It seems like a well known "dirty little secret" (except maybe in Washington) that the dollar is in deeeep trouble. Yet, most people in the United States don't know about it, or assume that since it has been going on for so long, it is just the way it is. According to many of the Nation's and the World's top authorities, after more than half a century as dominant global reference currency, the U.S. dollar is well into the early phases of losing its dominant status. As investors, this is the stuff we should really know about and understand, even if it is not popular. Our future wealth depends on it!

 

The beauty about historic data is that it does not lie. You can debate how strong or weak the dollar is, has been or is going to be, and who is to blame, but the facts lay it all out very clearly:

 

* Since 1971, when the dollar's gold peg was broken by President Richard Nixon ®, the U.S. dollar has lost over two thirds of its value against "hard" currencies like the Swiss franc

* Since the beginning of 2002, a little over 5 years ago, the U.S. Dollar Index has lost 33% of its value (it takes a 50% gain to make that up)

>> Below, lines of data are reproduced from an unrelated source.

Mo 6.43 5.002 4.498
Mo -6.43 5.906 4.496
Mo 1.288 5.906 4.497
Mo -3.859 6.819 4.492
Mo 3.859 6.819 4.492
Mo -1.288 7.731 4.497
Mo 1.288 8.635 4.496
Mo -0.001 1.361 6.724
Mo 2.574 2.269 6.725
Mo -2.577 3.181 6.724
Mo 0 4.09 6.725
Mo -5.143 4.998 6.724
Mo 2.575 4.998 6.724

* Just this week, the U.S. dollar marked major lows against several currencies (e.g. the British pound and New Zealand dollar hit 26 year highs and today, the euro traded at an all-time high over the $1.38 mark!)

 

The U.S. dollar long term health history is best depicted by a plot of the U.S. Dollar Index, commonly referred to as the USDX . The USDX is the measure used most widely to gage how the U.S. dollar is doing against a basket of international currencies. The U.S. Federal Reserve Bank (Fed) began calculation of the USDX in 1973 to provide an external bilateral trade-weighted average. The six component currencies weighted against the U.S. dollar are: the euro, Japanese yen, British pound, Canadian dollar, Swedish krona and Swiss franc. With the VERY long term support line right around 80.5, we stand near a deep precipice (today's close at 80.58!). If the index now closes and stays below that level, it means that the dollar is going much lower.

 

As the U.S. dollar is freely floated against global currencies, its value is set in the foreign exchange markets, and is ultimately dictated by the collective perception of global investors. The U.S. dollar is the common stock of the United States and, sooner than later it seems, the perception of its fundamentals and the confidence in management will reflect on the true future value of its shares.

 

Why is the U.S. dollar going lower? You take your pick:

 

* Global liquidity glut

* Long interest rates have changed their megatrend, upwards

* The housing market (e.g. subprime mortgage delinquencies at historic highs, foreclosure filings jumped to a new record during the first half of 2007- 926,000)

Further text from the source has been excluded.